Generally, a website like an e-commerce website, and usually also news websites, blogs and anything else with highly structured pages (such as Stack Overflow itself -- though don't try looking for it), will publish an XML sitemap file.
An XML sitemap is basically just a big XML file with a bunch of links to all of the pages in the site. It usually also includes the relative "importance" of each page within the site (so a product page is more important than a category listing, for example) which helps the search engine to decide what to prefer to display in a result page.
Because the sitemap.xml file may be really big (several megabytes for a large site), Google and other search engines also accept more specialized sitemap files. For example, a "News Sitemap" will contains links to all news stories published by a news website in the last 48 hours. Google will "ping" that file much more frequently (even up to once every couple of minutes) to check whether new stories have been published -- this is how they keep http://google.com/news up-to-date.
Note that the sitemap file only contains links to pages within the site. It's not a dump of the database or anything like that. This is because search engines are specifically interested in indexing a site the same way that human would read it.
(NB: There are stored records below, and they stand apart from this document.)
Relaxed crystal structures

Ba2MnGe2O7 (P-421m), relaxed in HSE06:
{"group": "P-42_1m", "cell": {"a": 8.518, "c": 5.543}, "sites": [["Ba", "4e", 0.1663, 0.6663, 0.4917], ["Mn", "2a", 0, 0, 0], ["Ge", "4e", 0.3612, 0.8612, 0.0453], ["O", "2c", 0, 0.5, 0.8363], ["O", "4e", 0.3618, 0.8618, 0.7346], ["O", "8f", 0.0792, 0.1888, 0.8078]]}

Ca2CoSi2O7 (P-421m), relaxed in HSE06:
{"group": "P-42_1m", "cell": {"a": 7.846, "c": 5.021}, "sites": [["Ca", "4e", 0.1705, 0.6705, 0.5], ["Co", "2a", 0, 0, 0], ["Si", "4e", 0.3595, 0.8595, 0.0691], ["O", "2c", 0, 0.5, 0.8157], ["O", "4e", 0.3569, 0.8569, 0.7516], ["O", "8f", 0.082, 0.1865, 0.7782]]}

Ba2MnSi2O7 (P-421m), relaxed in HSE06:
{"group": "P-42_1m", "cell": {"a": 8.344, "c": 5.395}, "sites": [["Ba", "4e", 0.1662, 0.6662, 0.4905], ["Mn", "2a", 0, 0, 0], ["Si", "4e", 0.3652, 0.8652, 0.0476], ["O", "2c", 0, 0.5, 0.8582], ["O", "4e", 0.3605, 0.8605, 0.7508], ["O", "8f", 0.0772, 0.2003, 0.8161]]}

Ca2MnGe2O7 (P-421m), relaxed in HSE06:
{"group": "P-42_1m", "cell": {"a": 8.104, "c": 5.2}, "sites": [["Ca", "4e", 0.1726, 0.6726, 0.5011], ["Mn", "2a", 0, 0, 0], ["Ge", "4e", 0.3569, 0.8569, 0.069], ["O", "2c", 0, 0.5, 0.792], ["O", "4e", 0.3565, 0.8565, 0.7393], ["O", "8f", 0.0845, 0.1788, 0.7655]]}

Ba2CoSi2O7 (P-421m), relaxed in HSE06:
{"group": "P-42_1m", "cell": {"a": 8.235, "c": 5.418}, "sites": [["Ba", "4e", 0.166, 0.666, 0.4904], ["Co", "2a", 0, 0, 0], ["Si", "4e", 0.3638, 0.8638, 0.0424], ["O", "2c", 0, 0.5, 0.8612], ["O", "4e", 0.3605, 0.8605, 0.7468], ["O", "8f", 0.0783, 0.196, 0.8228]]}

Ba2CoGe2O7 (P-421m), relaxed in HSE06:
{"group": "P-42_1m", "cell": {"a": 8.4, "c": 5.571}, "sites": [["Ba", "4e", 0.166, 0.666, 0.4914], ["Co", "2a", 0, 0, 0], ["Ge", "4e", 0.3595, 0.8595, 0.0401], ["O", "2c", 0, 0.5, 0.8401], ["O", "4e", 0.3617, 0.8617, 0.731], ["O", "8f", 0.0802, 0.1842, 0.8139]]}

Ca2CoGe2O7 (P-421m), relaxed in HSE06:
{"group": "P-42_1m", "cell": {"a": 8, "c": 5.181}, "sites": [["Ca", "4e", 0.168, 0.668, 0.4925], ["Co", "2a", 0, 0, 0], ["Ge", "4e", 0.3556, 0.8556, 0.0596], ["O", "2c", 0, 0.5, 0.7977], ["O", "4e", 0.3593, 0.8593, 0.7285], ["O", "8f", 0.0866, 0.1743, 0.7751]]}

Ca2MnSi2O7 (P-421m), relaxed in HSE06:
{"group": "P-42_1m", "cell": {"a": 7.94, "c": 5.057}, "sites": [["Ca", "4e", 0.1755, 0.6755, 0.5109], ["Mn", "2a", 0, 0, 0], ["Si", "4e", 0.3603, 0.8603, 0.0797], ["O", "2c", 0, 0.5, 0.8121], ["O", "4e", 0.3531, 0.8531, 0.7651], ["O", "8f", 0.0799, 0.1906, 0.7672]]}

Ca2MgSi2O7 (P-421m), relaxed in HSE06:
{"group": "P-42_1m", "cell": {"a": 7.835, "c": 5.005}, "sites": [["Ca", "4e", 0.1696, 0.6696, 0.4968], ["Mg", "2a", 0, 0, 0], ["Si", "4e", 0.3593, 0.8593, 0.0688], ["O", "2c", 0, 0.5, 0.8149], ["O", "4e", 0.3576, 0.8576, 0.7496], ["O", "8f", 0.0821, 0.1851, 0.7827]]}
Relaxed crystal structures

Sr2CoScPO3 (P4/nmm), relaxed in r2SCAN:
{"group": "P4/nmm", "origin": 2, "cell": {"a": 4, "c": 15.38}, "sites": [["Sr", "2c", 0.25, 0.25, 0.1771], ["Sr", "2c", 0.25, 0.25, 0.4117], ["Co", "2a", 0.75, 0.25, 0], ["Sc", "2c", 0.25, 0.25, 0.698], ["P", "2c", 0.25, 0.25, 0.9337], ["O", "2c", 0.25, 0.25, 0.5688], ["O", "4f", 0.75, 0.25, 0.279]]}

ScCoAl2 (Fm-3m), relaxed in r2SCAN:
{"group": "Fm-3m", "cell": {"a": 6.176}, "sites": [["Co", "4a", 0, 0, 0], ["Sc", "4b", 0.5, 0.5, 0.5], ["Al", "8c", 0.25, 0.25, 0.25]]}

ScCo2Ge2 (I4/mmm), relaxed in r2SCAN:
{"group": "I4/mmm", "cell": {"a": 3.824, "c": 9.967}, "sites": [["Sc", "2a", 0, 0, 0], ["Co", "4d", 0, 0.5, 0.25], ["Ge", "4e", 0, 0, 0.3766]]}

ScCo2Ge2 (I4/mmm), relaxed in PBEsol:
{"group": "I4/mmm", "cell": {"a": 3.796, "c": 9.937}, "sites": [["Sc", "2a", 0, 0, 0], ["Co", "4d", 0, 0.5, 0.25], ["Ge", "4e", 0, 0, 0.377]]}

YScCo4Si4 (P4/mmm), relaxed in r2SCAN:
{"group": "P4/mmm", "cell": {"a": 3.799, "c": 9.644}, "sites": [["Sc", "1a", 0, 0, 0], ["Y", "1d", 0.5, 0.5, 0.5], ["Co", "4i", 0, 0.5, 0.2451], ["Si", "2h", 0.5, 0.5, 0.1232], ["Si", "2g", 0, 0, 0.3683]]}

ScCoNiSi2 (I-4m2), relaxed in PBEsol:
{"group": "I-4m2", "cell": {"a": 3.728, "c": 9.612}, "sites": [["Sc", "2a", 0, 0, 0], ["Co", "2c", 0, 0.5, 0.25], ["Ni", "2d", 0, 0.5, 0.75], ["Si", "4e", 0, 0, 0.3791]]}

CaScCo4Si4 (P4/mmm), relaxed in r2SCAN:
{"group": "P4/mmm", "cell": {"a": 3.807, "c": 9.696}, "sites": [["Sc", "1a", 0, 0, 0], ["Ca", "1d", 0.5, 0.5, 0.5], ["Co", "4i", 0, 0.5, 0.2422], ["Si", "2h", 0.5, 0.5, 0.1232], ["Si", "2g", 0, 0, 0.365]]}

ScCoP (Pnma), no spin, relaxed in r2SCAN:
{"group": "Pnma", "cell": {"a": 6.249, "b": 3.735, "c": 6.939}, "sites": [["Sc", "4c", 0.0159, 0.25, 0.6861], ["Co", "4c", 0.1456, 0.25, 0.061], ["P", "4c", 0.7802, 0.25, 0.1131]]}

YScCo4Ge2Si2 (P4/mmm), relaxed in r2SCAN:
{"group": "P4/mmm", "cell": {"a": 3.83, "c": 9.856}, "sites": [["Sc", "1a", 0, 0, 0], ["Y", "1d", 0.5, 0.5, 0.5], ["Co", "4i", 0, 0.5, 0.237], ["Si", "2h", 0.5, 0.5, 0.1208], ["Ge", "2g", 0, 0, 0.3671]]}

ScCo3B2 (P6/mmm), relaxed in PBEsol:
{"group": "P6/mmm", "cell": {"a": 4.827, "c": 2.95}, "sites": [["Sc", "1a", 0, 0, 0], ["B", "2c", "1/3", "2/3", 0], ["Co", "3g", 0.5, 0, 0.5]]}

Relaxed structures: AlB4N5

In AlB4N5, one Al atom in 4 was replaced by Hg or Pb. All runs used one cell of 40 atoms, in which the atoms and the lattice relaxed.

Hg substituting for Al in AlB4N5 (I-4), 1 in 4, spin-polarized, relaxed in r2SCAN (VASP):
{"group": "I-4", "cell": {"a": 8.477, "c": 7.696}, "sites": [["Al", "2a", 0, 0, 0], ["Al", "2c", 0, 0.5, 0.25], ["Al", "2d", 0, 0.5, 0.75], ["B", "8g", 0.1011, 0.2034, 0.2432], ["B", "8g", 0.1018, 0.6993, 0.4959], ["B", "8g", 0.1053, 0.7016, 0.9947], ["B", "8g", 0.1068, 0.2032, 0.7518], ["Hg", "2b", 0, 0, 0.5], ["N", "8g", 0.0507, 0.3366, 0.1038], ["N", "8g", 0.0542, 0.8361, 0.859], ["N", "8g", 0.0552, 0.3337, 0.6104], ["N", "8g", 0.06, 0.8154, 0.3403], ["N", "8g", 0.2468, 0.7519, 0.6212]]}

Hg substituting for Al in AlB4N5 (I-4), 1 in 4, spin-polarized, relaxed in PBEsol (VASP):
{"group": "I-4", "cell": {"a": 8.46, "c": 7.683}, "sites": [["Al", "2a", 0, 0, 0], ["Al", "2c", 0, 0.5, 0.25], ["Al", "2d", 0, 0.5, 0.75], ["B", "8g", 0.1016, 0.2036, 0.2436], ["B", "8g", 0.1017, 0.6998, 0.4963], ["B", "8g", 0.1052, 0.7019, 0.995], ["B", "8g", 0.1064, 0.2034, 0.7516], ["Hg", "2b", 0, 0, 0.5], ["N", "8g", 0.0509, 0.3357, 0.1032], ["N", "8g", 0.0543, 0.8352, 0.8581], ["N", "8g", 0.0552, 0.3329, 0.6095], ["N", "8g", 0.0598, 0.8154, 0.3403], ["N", "8g", 0.247, 0.7518, 0.6215]]}

Hg substituting for Al in AlB4N5 (I-4), 1 in 4, spin-polarized, relaxed in HSE06 (VASP):
{"group": "I-4", "cell": {"a": 8.439, "c": 7.665}, "sites": [["Al", "2a", 0, 0, 0], ["Al", "2c", 0, 0.5, 0.25], ["Al", "2d", 0, 0.5, 0.75], ["B", "8g", 0.1015, 0.2036, 0.2433], ["B", "8g", 0.1018, 0.6996, 0.4961], ["B", "8g", 0.1053, 0.7017, 0.9949], ["B", "8g", 0.1067, 0.2034, 0.7518], ["Hg", "2b", 0, 0, 0.5], ["N", "8g", 0.051, 0.3362, 0.1035], ["N", "8g", 0.0542, 0.8355, 0.8586], ["N", "8g", 0.0551, 0.3332, 0.6099], ["N", "8g", 0.0598, 0.8156, 0.3403], ["N", "8g", 0.2469, 0.752, 0.6215]]}

Pb substituting for Al in AlB4N5 (I-4), 1 in 4, spin-polarized, relaxed in r2SCAN (VASP):
{"group": "I-4", "cell": {"a": 8.509, "c": 7.717}, "sites": [["Al", "2a", 0, 0, 0], ["Al", "2c", 0, 0.5, 0.25], ["Al", "2d", 0, 0.5, 0.75], ["B", "8g", 0.0996, 0.2056, 0.2416], ["B", "8g", 0.1025, 0.6964, 0.4959], ["B", "8g", 0.1059, 0.702, 0.9938], ["B", "8g", 0.1091, 0.2038, 0.7531], ["N", "8g", 0.0492, 0.337, 0.102], ["N", "8g", 0.0546, 0.8372, 0.8584], ["N", "8g", 0.0558, 0.3334, 0.6113], ["N", "8g", 0.0611, 0.8107, 0.339], ["N", "8g", 0.2462, 0.7517, 0.6203], ["Pb", "2b", 0, 0, 0.5]]}

Pb substituting for Al in AlB4N5 (I-4), 1 in 4, spin-polarized, relaxed in PBEsol (VASP):
{"group": "I-4", "cell": {"a": 8.49, "c": 7.705}, "sites": [["Al", "2a", 0, 0, 0], ["Al", "2c", 0, 0.5, 0.25], ["Al", "2d", 0, 0.5, 0.75], ["B", "8g", 0.1004, 0.2058, 0.2419], ["B", "8g", 0.1023, 0.6969, 0.4964], ["B", "8g", 0.1059, 0.7022, 0.994], ["B", "8g", 0.1086, 0.2039, 0.7529], ["N", "8g", 0.0495, 0.3361, 0.1012], ["N", "8g", 0.0546, 0.8363, 0.8574], ["N", "8g", 0.0558, 0.3325, 0.6104], ["N", "8g", 0.061, 0.8103, 0.3387], ["N", "8g", 0.2463, 0.7517, 0.6206], ["Pb", "2b", 0, 0, 0.5]]}

Pb substituting for Al in AlB4N5 (I-4), 1 in 4, spin-polarized, relaxed in HSE06 (VASP):
{"group": "I-4", "cell": {"a": 8.471, "c": 7.682}, "sites": [["Al", "2a", 0, 0, 0], ["Al", "2c", 0, 0.5, 0.25], ["Al", "2d", 0, 0.5, 0.75], ["B", "8g", 0.1002, 0.2057, 0.2418], ["B", "8g", 0.1025, 0.6967, 0.4961], ["B", "8g", 0.1059, 0.7021, 0.994], ["B", "8g", 0.1089, 0.2038, 0.753], ["N", "8g", 0.0494, 0.3365, 0.1017], ["N", "8g", 0.0545, 0.8366, 0.8579], ["N", "8g", 0.0557, 0.3329, 0.6108], ["N", "8g", 0.0609, 0.811, 0.3392], ["N", "8g", 0.2463, 0.7518, 0.6206], ["Pb", "2b", 0, 0, 0.5]]}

That's why they put so much emphasis on penalizing you from "tricking" it into indexing something a human would never actually see (hidden text and whatnot).
In response to your question, for the "internal" search functionality, yes most of these will be implemented using a direct search of the database, rather than the typical "public" search engine technique of crawl/index/query.
To make the searching faster, typically something like Lucene is used (some databases provide in-built full-text search functionality as well, but Lucene is more full-featured than any in-built full-text search I've seen). Basically, what comes out of a Lucene search will be the identifier of the products/blog post/news item your query matched, and then you'll fetch those results from the database to display however you like.
However, that can be fairly complex to set up. Many sites will just use something like a Google Custom Search, which basically just does a regular Google search with "site:example.com" pre-pended to the query string. It usually returns worse results than Lucene, but it's pretty trivial to set up.